What is wanted is the line holding "With PBEsol, we obtain for AlPOTeSe2" and every later line through the end of the entries, set down exactly.
━━━━━━━━
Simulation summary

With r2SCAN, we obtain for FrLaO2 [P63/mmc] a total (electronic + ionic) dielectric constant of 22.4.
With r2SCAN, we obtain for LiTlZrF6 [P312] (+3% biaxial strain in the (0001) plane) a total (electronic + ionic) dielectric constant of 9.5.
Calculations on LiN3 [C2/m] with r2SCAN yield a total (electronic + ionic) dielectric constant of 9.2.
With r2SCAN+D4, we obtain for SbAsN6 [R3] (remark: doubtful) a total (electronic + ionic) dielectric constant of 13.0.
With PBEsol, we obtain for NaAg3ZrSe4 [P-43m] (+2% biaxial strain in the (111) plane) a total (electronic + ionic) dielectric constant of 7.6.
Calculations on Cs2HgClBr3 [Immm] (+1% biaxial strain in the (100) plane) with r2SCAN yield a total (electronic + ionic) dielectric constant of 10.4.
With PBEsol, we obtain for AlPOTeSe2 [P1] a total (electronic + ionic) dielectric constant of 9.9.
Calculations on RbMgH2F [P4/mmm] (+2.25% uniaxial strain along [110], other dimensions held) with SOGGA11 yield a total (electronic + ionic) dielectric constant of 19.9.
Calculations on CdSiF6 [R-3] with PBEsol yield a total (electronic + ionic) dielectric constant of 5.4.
━━━━━━━━
Written solution:
With PBEsol, we obtain for AlPOTeSe2 [P1] a total (electronic + ionic) dielectric constant of 9.9.
Calculations on RbMgH2F [P4/mmm] (+2.25% uniaxial strain along [110], other dimensions held) with SOGGA11 yield a total (electronic + ionic) dielectric constant of 19.9.
Calculations on CdSiF6 [R-3] with PBEsol yield a total (electronic + ionic) dielectric constant of 5.4.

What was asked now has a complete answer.